Where does the word "diffraction" occur in the entries below? Copy every line that has it.

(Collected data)
● ● ● ●
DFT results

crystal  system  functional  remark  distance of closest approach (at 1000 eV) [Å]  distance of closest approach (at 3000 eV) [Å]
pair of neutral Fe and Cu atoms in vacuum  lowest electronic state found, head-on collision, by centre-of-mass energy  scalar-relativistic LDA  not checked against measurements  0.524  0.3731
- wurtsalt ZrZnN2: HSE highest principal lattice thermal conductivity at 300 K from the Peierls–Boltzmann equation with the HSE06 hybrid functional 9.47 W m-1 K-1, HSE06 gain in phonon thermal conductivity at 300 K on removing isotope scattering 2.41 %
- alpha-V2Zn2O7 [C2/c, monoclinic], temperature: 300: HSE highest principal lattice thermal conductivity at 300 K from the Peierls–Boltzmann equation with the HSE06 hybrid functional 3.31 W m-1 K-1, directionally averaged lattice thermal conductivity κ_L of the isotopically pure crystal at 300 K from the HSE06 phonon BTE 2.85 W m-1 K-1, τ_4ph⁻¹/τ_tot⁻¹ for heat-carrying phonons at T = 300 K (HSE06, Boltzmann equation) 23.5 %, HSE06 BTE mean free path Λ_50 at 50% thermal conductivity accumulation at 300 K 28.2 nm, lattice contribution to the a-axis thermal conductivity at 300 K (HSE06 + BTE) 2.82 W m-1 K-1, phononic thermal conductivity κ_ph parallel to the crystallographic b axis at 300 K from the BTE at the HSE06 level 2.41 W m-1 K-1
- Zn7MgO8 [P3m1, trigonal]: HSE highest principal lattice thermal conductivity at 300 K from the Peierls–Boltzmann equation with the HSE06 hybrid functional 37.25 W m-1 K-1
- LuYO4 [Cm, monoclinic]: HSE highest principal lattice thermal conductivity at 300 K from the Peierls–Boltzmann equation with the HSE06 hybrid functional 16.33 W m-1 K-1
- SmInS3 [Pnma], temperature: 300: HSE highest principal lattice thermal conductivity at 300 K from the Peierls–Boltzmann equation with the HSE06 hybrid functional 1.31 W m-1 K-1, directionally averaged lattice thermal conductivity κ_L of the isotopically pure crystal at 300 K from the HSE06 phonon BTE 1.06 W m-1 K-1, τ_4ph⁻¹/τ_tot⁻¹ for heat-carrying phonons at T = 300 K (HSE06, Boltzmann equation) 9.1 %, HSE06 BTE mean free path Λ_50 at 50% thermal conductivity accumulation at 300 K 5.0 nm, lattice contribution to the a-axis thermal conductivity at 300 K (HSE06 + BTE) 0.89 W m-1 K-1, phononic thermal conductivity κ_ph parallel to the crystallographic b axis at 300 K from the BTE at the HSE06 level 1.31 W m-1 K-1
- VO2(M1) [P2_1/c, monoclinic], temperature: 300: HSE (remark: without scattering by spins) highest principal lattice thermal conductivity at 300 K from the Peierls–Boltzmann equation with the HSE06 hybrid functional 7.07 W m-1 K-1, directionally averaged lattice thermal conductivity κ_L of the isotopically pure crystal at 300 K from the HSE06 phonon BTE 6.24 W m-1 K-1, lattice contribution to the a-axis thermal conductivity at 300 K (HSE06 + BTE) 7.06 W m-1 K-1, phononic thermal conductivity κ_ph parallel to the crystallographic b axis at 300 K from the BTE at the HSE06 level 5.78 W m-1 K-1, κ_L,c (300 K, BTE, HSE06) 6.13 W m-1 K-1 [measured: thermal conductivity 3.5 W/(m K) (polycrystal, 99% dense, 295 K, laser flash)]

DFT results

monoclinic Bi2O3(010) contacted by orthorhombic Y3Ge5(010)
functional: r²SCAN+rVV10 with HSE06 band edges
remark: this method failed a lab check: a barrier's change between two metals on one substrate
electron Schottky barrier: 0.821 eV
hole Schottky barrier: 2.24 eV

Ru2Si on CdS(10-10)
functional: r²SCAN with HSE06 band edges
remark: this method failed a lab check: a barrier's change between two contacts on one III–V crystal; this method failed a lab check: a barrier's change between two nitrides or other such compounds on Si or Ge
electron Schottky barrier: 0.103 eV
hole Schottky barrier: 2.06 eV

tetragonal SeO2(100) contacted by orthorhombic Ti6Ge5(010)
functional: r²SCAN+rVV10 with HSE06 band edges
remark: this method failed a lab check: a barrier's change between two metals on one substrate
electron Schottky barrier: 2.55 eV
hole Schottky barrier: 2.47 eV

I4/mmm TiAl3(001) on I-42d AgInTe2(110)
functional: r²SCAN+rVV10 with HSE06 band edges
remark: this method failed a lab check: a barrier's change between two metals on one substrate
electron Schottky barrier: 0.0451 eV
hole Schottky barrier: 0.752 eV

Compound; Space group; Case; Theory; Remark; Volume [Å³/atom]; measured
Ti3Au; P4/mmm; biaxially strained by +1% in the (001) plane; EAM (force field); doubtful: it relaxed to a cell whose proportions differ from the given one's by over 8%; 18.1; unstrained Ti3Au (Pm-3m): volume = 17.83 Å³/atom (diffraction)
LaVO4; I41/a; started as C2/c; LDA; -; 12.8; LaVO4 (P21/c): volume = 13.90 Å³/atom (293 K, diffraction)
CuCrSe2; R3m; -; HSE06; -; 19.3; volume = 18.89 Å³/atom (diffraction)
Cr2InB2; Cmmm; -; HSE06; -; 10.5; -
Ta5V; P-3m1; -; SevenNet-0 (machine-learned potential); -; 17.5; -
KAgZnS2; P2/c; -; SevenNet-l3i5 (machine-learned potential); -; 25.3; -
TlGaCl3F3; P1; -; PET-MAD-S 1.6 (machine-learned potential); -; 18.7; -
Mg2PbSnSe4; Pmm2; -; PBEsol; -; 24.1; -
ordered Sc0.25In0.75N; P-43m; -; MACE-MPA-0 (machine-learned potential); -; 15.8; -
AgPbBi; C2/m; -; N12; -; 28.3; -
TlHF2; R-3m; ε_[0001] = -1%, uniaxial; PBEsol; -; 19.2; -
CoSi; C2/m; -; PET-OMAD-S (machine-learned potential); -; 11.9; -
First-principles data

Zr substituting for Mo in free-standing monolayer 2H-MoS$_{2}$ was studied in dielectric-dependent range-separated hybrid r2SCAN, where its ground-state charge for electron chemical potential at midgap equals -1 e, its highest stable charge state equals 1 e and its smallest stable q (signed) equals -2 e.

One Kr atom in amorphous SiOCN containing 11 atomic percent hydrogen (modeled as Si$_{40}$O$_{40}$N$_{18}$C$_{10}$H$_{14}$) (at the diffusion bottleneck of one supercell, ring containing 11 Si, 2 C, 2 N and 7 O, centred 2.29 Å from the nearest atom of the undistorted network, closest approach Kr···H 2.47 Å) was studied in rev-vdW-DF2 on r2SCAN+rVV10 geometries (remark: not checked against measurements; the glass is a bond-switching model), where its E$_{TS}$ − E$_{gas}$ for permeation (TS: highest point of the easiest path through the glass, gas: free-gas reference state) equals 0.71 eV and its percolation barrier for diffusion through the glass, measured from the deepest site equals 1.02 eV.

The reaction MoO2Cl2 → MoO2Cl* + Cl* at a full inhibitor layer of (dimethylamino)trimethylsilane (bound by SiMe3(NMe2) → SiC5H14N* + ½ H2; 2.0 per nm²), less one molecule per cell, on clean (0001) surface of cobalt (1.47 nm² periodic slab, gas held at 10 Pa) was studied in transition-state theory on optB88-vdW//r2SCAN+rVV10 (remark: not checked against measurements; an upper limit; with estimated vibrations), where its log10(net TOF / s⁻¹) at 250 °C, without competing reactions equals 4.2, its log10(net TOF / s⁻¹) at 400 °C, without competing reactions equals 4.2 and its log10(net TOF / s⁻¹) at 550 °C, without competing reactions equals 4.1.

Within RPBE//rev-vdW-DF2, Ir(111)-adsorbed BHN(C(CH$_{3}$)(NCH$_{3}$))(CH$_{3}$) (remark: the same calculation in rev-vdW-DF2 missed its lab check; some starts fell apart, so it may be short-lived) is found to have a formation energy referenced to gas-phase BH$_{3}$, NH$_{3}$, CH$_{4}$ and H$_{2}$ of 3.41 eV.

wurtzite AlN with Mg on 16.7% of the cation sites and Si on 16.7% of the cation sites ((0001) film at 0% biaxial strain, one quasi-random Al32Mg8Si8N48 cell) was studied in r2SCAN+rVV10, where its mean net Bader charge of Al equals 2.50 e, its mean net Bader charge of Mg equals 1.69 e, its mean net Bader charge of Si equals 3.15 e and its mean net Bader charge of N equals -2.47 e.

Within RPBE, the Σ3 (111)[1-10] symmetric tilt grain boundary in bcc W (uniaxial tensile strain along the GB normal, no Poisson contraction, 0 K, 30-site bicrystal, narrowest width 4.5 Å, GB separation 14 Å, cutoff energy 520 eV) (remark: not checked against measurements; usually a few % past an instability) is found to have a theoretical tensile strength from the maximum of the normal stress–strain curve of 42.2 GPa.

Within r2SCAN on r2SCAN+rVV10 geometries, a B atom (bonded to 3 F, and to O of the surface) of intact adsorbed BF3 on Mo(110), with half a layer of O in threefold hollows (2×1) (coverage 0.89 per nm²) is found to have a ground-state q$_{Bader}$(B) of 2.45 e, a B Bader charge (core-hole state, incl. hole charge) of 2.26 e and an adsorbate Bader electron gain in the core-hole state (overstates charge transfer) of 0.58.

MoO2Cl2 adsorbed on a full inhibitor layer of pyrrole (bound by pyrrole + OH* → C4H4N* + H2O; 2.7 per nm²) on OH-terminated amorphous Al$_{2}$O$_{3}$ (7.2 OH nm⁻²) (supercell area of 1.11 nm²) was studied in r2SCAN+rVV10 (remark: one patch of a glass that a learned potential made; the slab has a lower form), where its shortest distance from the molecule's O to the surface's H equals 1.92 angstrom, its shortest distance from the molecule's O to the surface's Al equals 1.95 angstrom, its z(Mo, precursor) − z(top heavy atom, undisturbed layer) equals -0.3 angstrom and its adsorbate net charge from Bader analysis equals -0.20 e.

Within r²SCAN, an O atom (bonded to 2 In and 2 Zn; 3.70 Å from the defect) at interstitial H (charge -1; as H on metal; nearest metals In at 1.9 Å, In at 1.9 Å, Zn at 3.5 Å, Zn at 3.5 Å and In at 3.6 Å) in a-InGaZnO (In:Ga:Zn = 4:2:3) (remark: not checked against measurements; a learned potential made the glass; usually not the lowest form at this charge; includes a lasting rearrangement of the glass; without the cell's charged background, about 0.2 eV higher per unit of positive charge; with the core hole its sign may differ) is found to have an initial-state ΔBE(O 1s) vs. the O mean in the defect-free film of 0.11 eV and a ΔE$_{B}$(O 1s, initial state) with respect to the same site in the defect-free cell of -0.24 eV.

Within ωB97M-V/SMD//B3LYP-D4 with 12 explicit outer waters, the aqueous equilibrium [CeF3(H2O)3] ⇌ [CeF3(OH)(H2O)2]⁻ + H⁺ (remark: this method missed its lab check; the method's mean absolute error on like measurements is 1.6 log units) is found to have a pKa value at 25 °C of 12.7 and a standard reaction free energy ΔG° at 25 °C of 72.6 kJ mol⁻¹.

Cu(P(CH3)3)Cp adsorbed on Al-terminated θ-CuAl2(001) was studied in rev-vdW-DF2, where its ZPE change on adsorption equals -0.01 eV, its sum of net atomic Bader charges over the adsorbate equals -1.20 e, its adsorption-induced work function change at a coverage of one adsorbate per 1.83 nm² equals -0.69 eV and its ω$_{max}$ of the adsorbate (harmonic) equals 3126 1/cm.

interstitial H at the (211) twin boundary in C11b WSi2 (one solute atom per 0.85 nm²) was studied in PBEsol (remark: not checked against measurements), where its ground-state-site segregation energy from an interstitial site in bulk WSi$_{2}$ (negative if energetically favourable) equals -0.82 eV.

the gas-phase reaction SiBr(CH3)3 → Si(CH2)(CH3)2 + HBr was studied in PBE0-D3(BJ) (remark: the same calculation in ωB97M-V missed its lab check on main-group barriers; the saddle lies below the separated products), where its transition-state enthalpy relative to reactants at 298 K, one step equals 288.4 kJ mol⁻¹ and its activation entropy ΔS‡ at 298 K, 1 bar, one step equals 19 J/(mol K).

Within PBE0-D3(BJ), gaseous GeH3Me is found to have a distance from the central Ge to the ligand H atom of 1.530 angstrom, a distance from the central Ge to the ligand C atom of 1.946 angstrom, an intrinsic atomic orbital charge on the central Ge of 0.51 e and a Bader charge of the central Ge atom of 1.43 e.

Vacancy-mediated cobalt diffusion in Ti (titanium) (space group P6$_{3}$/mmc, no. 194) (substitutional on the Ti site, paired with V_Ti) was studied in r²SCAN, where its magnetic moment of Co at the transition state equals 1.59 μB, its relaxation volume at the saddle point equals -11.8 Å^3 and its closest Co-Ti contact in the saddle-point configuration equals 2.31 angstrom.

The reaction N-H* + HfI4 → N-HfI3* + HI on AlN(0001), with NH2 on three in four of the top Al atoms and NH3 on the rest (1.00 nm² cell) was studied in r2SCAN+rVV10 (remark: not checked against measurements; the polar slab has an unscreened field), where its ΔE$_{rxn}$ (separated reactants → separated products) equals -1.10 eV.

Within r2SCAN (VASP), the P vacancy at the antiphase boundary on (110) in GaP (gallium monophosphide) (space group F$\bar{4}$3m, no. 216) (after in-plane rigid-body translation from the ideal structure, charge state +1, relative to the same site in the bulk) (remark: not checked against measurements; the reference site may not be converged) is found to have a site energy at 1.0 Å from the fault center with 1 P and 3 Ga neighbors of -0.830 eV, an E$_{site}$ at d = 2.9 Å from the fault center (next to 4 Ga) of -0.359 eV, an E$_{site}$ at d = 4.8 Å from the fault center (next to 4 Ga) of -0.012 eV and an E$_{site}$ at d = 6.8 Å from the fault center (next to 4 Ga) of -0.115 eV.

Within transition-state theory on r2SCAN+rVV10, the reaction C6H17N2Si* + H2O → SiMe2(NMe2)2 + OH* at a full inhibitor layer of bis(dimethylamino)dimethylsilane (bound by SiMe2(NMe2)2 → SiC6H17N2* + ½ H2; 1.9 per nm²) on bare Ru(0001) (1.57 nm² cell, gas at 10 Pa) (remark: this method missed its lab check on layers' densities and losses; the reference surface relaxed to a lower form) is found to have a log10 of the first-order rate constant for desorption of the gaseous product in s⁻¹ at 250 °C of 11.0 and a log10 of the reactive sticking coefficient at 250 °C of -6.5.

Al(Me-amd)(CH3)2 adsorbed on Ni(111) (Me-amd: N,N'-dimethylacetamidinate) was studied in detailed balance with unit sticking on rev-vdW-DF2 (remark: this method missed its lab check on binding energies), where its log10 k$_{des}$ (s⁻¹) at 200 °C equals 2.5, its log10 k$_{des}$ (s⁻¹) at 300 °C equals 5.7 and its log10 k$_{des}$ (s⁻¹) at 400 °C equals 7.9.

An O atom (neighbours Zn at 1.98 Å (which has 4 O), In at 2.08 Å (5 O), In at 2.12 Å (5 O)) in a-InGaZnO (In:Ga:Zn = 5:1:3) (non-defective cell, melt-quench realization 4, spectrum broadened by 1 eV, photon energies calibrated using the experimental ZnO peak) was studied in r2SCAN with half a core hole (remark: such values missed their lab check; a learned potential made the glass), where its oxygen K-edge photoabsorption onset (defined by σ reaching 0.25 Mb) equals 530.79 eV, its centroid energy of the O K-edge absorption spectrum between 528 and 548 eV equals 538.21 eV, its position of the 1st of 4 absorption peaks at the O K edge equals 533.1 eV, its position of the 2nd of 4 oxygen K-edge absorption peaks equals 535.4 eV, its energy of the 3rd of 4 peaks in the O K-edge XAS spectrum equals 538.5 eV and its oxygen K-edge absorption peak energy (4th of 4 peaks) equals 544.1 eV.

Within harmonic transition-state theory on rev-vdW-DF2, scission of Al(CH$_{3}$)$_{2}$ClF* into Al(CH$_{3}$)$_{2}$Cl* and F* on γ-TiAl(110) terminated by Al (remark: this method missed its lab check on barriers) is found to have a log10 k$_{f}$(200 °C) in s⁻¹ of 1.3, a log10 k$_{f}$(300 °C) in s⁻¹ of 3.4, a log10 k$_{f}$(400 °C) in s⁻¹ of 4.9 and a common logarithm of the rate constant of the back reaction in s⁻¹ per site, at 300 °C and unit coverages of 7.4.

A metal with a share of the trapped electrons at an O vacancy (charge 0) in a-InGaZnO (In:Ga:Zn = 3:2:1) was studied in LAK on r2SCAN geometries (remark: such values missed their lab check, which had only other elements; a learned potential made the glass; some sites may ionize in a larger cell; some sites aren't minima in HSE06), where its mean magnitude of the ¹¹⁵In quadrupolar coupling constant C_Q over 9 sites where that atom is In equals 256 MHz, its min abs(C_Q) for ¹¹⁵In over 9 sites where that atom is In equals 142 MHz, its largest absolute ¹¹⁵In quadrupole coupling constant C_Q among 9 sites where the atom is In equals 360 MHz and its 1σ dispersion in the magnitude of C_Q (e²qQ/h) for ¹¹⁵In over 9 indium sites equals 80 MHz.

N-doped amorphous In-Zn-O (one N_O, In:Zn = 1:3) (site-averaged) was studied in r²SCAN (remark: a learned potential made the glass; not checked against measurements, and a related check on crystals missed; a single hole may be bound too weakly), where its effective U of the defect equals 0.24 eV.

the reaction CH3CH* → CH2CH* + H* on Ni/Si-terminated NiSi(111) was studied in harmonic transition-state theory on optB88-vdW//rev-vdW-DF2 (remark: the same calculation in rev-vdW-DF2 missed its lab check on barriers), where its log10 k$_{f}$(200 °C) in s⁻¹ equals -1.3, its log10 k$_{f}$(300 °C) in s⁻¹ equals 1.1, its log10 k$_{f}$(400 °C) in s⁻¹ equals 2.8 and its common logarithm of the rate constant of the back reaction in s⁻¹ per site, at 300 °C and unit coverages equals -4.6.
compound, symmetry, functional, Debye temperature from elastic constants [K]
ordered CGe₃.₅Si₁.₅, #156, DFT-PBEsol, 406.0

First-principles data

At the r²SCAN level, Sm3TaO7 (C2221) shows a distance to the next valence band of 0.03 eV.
● ● ● ●
**Task answer:**
Ti3Au; P4/mmm; biaxially strained by +1% in the (001) plane; EAM (force field); doubtful: it relaxed to a cell whose proportions differ from the given one's by over 8%; 18.1; unstrained Ti3Au (Pm-3m): volume = 17.83 Å³/atom (diffraction)
LaVO4; I41/a; started as C2/c; LDA; -; 12.8; LaVO4 (P21/c): volume = 13.90 Å³/atom (293 K, diffraction)
CuCrSe2; R3m; -; HSE06; -; 19.3; volume = 18.89 Å³/atom (diffraction)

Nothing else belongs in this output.